Many important decisions must be made as you approach retirement. How much income will you need?Are you on track to retire? How much will your health care cost? What are the best investment options?
These are just some of the common questions that retirement planners help guide people with. Remember that planning for retirement is a process not a one time event. I received a question last week that isn’t as simple as it seems: Should I cancel my existing life insurance policies when I retire? Here is a brief summary of how this couple in their mid-60’s and I analyzed this question together:
Start by re-evaluating your need for life insurance. Before you start looking at making an individual policy decision, assess whether or not you still need coverage. One of the primary reasons people get insured is to replace lost income. This is a major concern during our working years but becomes less significant as retirement nears and children leave the nest.
Think about other possible uses for insurance beyond income replacement. Other potential purposes for life insurance must be taken into account when assessing your life goals, needs, and desires. Charitable giving, paying off debt, providing for final expenses, or leaving a family legacy are other factors involved in the life insurance decision. The life insurance calculator from LifeHappens.org provides a simple and effective tool to re-evaluate your recommended level of coverage. It is not uncommon to reach retirement and realize that there are more than sufficient assets to provide for family members and loved ones.
Do you have pension income? If you have a spouse or another dependent relying on your pension income, you need to factor this into your income replacement planning. This is especially important for single life or joint and survivor 50% pension options that do not leave survivors with 100% income replacement. This can also affect children, grandchildren, or other dependents who may still be relying on your income.
Dust off those old policies and take an inventory of important information such as your coverage amount, the type of policy (term vs. permanent), and premium costs. While you’re at it, don’t forget to verify that your beneficiary information is up to date if you decide to keep your policy. If you have group life insurance through your employer, check to see if you are eligible for some type of retiree life insurance. However, even if provided, these retiree policies are often offered with minimal coverage.
In most cases, you will leave with an option to continue at individual rates. It is advisable to maintain individual and group life insurance to avoid the risk of increased insurance costs or losing coverage altogether when leaving a company. The downside is that these policies usually renew on an annual basis with increasing premiums. Prior to retirement, go ahead and compare the cost of continuation of an existing policy with the cost of an individual one to determine which is the most cost effective and which will offer the greatest benefits at this time in your life. You can use sites like Term4Sale.com to conduct a free comparison.
Do you have permanent insurance? If you purchased a cash value policy during your working years, you may have built up substantial cash value. The investment growth in a cash value policy grows tax-deferred, and some of the value may be accessed tax-free.
As you transition to retirement, consider allowing your policy to continue growing until you need the money for income. You may also be allowed to surrender your policy and convert it to a life annuity. Check with your insurance agent to make sure this does not trigger a tax liability.

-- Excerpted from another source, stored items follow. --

Relaxed structures: Sc2NiGa

In Sc2NiGa, every Sc atom was replaced by Ti, La or Hf. Each began in the structure of Sc2NiGa, and the atoms and the lattice relaxed within its symmetry.

Sc2NiGa (P4/mmm), relaxed in r2SCAN (our DFT code):
{"group": "P4/mmm", "cell": {"a": 3.24, "c": 6.53}, "sites": [["Ga", "1d", 0.5, 0.5, 0.5], ["Ni", "1c", 0.5, 0.5, 0], ["Sc", "2g", 0, 0, 0.2318]]}

Sc2NiGa (P4/mmm), relaxed in LDA (VASP):
{"group": "P4/mmm", "cell": {"a": 3.146, "c": 6.518}, "sites": [["Ga", "1d", 0.5, 0.5, 0.5], ["Ni", "1c", 0.5, 0.5, 0], ["Sc", "2g", 0, 0, 0.2303]]}

Sc2NiGa (P4/mmm), relaxed in HSE06 (our DFT code):
{"group": "P4/mmm", "cell": {"a": 3.21, "c": 6.711}, "sites": [["Ga", "1d", 0.5, 0.5, 0.5], ["Ni", "1c", 0.5, 0.5, 0], ["Sc", "2g", 0, 0, 0.2282]]}

Ti2NiGa (P4/mmm), relaxed in PBEsol (our DFT code):
{"group": "P4/mmm", "cell": {"a": 2.761, "c": 7.351}, "sites": [["Ga", "1d", 0.5, 0.5, 0.5], ["Ni", "1c", 0.5, 0.5, 0], ["Ti", "2g", 0, 0, 0.2313]]}

Ti2NiGa (P4/mmm), relaxed in LDA (VASP):
{"group": "P4/mmm", "cell": {"a": 2.725, "c": 7.294}, "sites": [["Ga", "1d", 0.5, 0.5, 0.5], ["Ni", "1c", 0.5, 0.5, 0], ["Ti", "2g", 0, 0, 0.2315]]}

Ti2NiGa (P4/mmm), relaxed in r2SCAN+rVV10 (our DFT code):
{"group": "P4/mmm", "cell": {"a": 2.77, "c": 7.382}, "sites": [["Ga", "1d", 0.5, 0.5, 0.5], ["Ni", "1c", 0.5, 0.5, 0], ["Ti", "2g", 0, 0, 0.2312]]}

Ti2NiGa (P4/mmm), relaxed in HSE06 (our DFT code):
{"group": "P4/mmm", "cell": {"a": 2.741, "c": 7.581}, "sites": [["Ga", "1d", 0.5, 0.5, 0.5], ["Ni", "1c", 0.5, 0.5, 0], ["Ti", "2g", 0, 0, 0.2317]]}

La2NiGa (P4/mmm), unstable to distortion according to a learned potential, relaxed in PBEsol (our DFT code):
{"group": "P4/mmm", "cell": {"a": 3.583, "c": 7.25}, "sites": [["Ga", "1d", 0.5, 0.5, 0.5], ["La", "2g", 0, 0, 0.228], ["Ni", "1c", 0.5, 0.5, 0]]}

La2NiGa (P4/mmm), unstable to distortion according to a learned potential, relaxed in LDA (VASP):
{"group": "P4/mmm", "cell": {"a": 3.545, "c": 7.163}, "sites": [["Ga", "1d", 0.5, 0.5, 0.5], ["La", "2g", 0, 0, 0.2263], ["Ni", "1c", 0.5, 0.5, 0]]}

La2NiGa (P4/mmm), unstable to distortion according to a learned potential, relaxed in r2SCAN+rVV10 (our DFT code):
{"group": "P4/mmm", "cell": {"a": 3.61, "c": 7.38}, "sites": [["Ga", "1d", 0.5, 0.5, 0.5], ["La", "2g", 0, 0, 0.2291], ["Ni", "1c", 0.5, 0.5, 0]]}

La2NiGa (P4/mmm), unstable to distortion according to a learned potential, relaxed in HSE06 (our DFT code):
{"group": "P4/mmm", "cell": {"a": 3.617, "c": 7.521}, "sites": [["Ga", "1d", 0.5, 0.5, 0.5], ["La", "2g", 0, 0, 0.2295], ["Ni", "1c", 0.5, 0.5, 0]]}

Hf2NiGa (P4/mmm), relaxed in PBEsol (our DFT code):
{"group": "P4/mmm", "cell": {"a": 2.977, "c": 7.446}, "sites": [["Ga", "1d", 0.5, 0.5, 0.5], ["Hf", "2g", 0, 0, 0.232], ["Ni", "1c", 0.5, 0.5, 0]]}

Hf2NiGa (P4/mmm), relaxed in LDA (VASP):
{"group": "P4/mmm", "cell": {"a": 2.94, "c": 7.384}, "sites": [["Ga", "1d", 0.5, 0.5, 0.5], ["Hf", "2g", 0, 0, 0.2318], ["Ni", "1c", 0.5, 0.5, 0]]}

Hf2NiGa (P4/mmm), relaxed in r2SCAN+rVV10 (our DFT code):
{"group": "P4/mmm", "cell": {"a": 2.985, "c": 7.463}, "sites": [["Ga", "1d", 0.5, 0.5, 0.5], ["Hf", "2g", 0, 0, 0.2321], ["Ni", "1c", 0.5, 0.5, 0]]}

Hf2NiGa (P4/mmm), relaxed in HSE06 (our DFT code):
{"group": "P4/mmm", "cell": {"a": 3.033, "c": 7.404}, "sites": [["Ga", "1d", 0.5, 0.5, 0.5], ["Hf", "2g", 0, 0, 0.232], ["Ni", "1c", 0.5, 0.5, 0]]}

Ti2NiGa (P4/mmm), held on the lattice of Sc2NiGa, spin-polarized, relaxed in r2SCAN (our DFT code):
{"group": "P4/mmm", "cell": {"a": 3.24, "c": 6.529}, "sites": [["Ga", "1d", 0.5, 0.5, 0.5], ["Ni", "1c", 0.5, 0.5, 0], ["Ti", "2g", 0, 0, 0.2267]]}

Ti2NiGa (P4/mmm), held on the lattice of Sc2NiGa, spin-polarized, relaxed in PBEsol (our DFT code):
{"group": "P4/mmm", "cell": {"a": 3.2, "c": 6.527}, "sites": [["Ga", "1d", 0.5, 0.5, 0.5], ["Ni", "1c", 0.5, 0.5, 0], ["Ti", "2g", 0, 0, 0.225]]}

Ti2NiGa (P4/mmm), held on the lattice of Sc2NiGa, spin-polarized, relaxed in LDA (VASP) (doubtful):
{"group": "P4/mmm", "cell": {"a": 3.146, "c": 6.519}, "sites": [["Ga", "1d", 0.5, 0.5, 0.5], ["Ni", "1c", 0.5, 0.5, 0], ["Ti", "2g", 0, 0, 0.2249]]}

Ti2NiGa (P4/mmm), held on the lattice of Sc2NiGa, spin-polarized, relaxed in r2SCAN+rVV10 (our DFT code):
{"group": "P4/mmm", "cell": {"a": 3.23, "c": 6.505}, "sites": [["Ga", "1d", 0.5, 0.5, 0.5], ["Ni", "1c", 0.5, 0.5, 0], ["Ti", "2g", 0, 0, 0.2272]]}

Ti2NiGa (P4/mmm), held on the lattice of Sc2NiGa, spin-polarized, relaxed in HSE06 (our DFT code):
{"group": "P4/mmm", "cell": {"a": 3.21, "c": 6.709}, "sites": [["Ga", "1d", 0.5, 0.5, 0.5], ["Ni", "1c", 0.5, 0.5, 0], ["Ti", "2g", 0, 0, 0.2234]]}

Are your term life insurance premiums increasing? Life insurance pays off at the time of death, and it’s probably no surprise that the older you get, the greater the likelihood of dying. As a result, insurance companies charge higher premiums the older you are, and premiums in your 60’s and 70’s can get really expensive. You may be better off investing the money you would pay in premiums. Since term policies provide level (fixed) or rising premiums during the time period specified by the policy (usually 10 to 30 years), it is possible that your term life insurance will get more expensive if you have an annually renewable policy.
Will your survivors be able to pay for expenses associated with your death, including probate fees, estate taxes, healthcare costs, and burial expenses, without being forced to sell illiquid assets? For wealthy families with a high net worth, insurance can be an effective estate planning tool to pay estate taxes and transfer wealth without having to sell assets. Maintaining a sufficient amount of life insurance to pay for these final expenses can prove beneficial for loved ones. Life insurance may also be used for charitable giving. Permanent insurance is usually the best fit for these types of advanced estate planning strategies.
If you no longer have a significant income replacement need during retirement and do not have any debts to pay off or concerns about liquidity, consider allowing your term life policies to simply expire but do so cautiously unless you are confident that your spouse can use other retirement assets for income protection. If you fall into some of those other scenarios and have debt obligations you would like paid off or want to provide income continuation, consider purchasing level term insurance. Cash-value life insurance policies that accumulate value over the policyholder’s lifetime are another consideration but mainly for advanced estate planning purposes and with the unbiased guidance of a CFP® practitioner who is not compensated for selling products.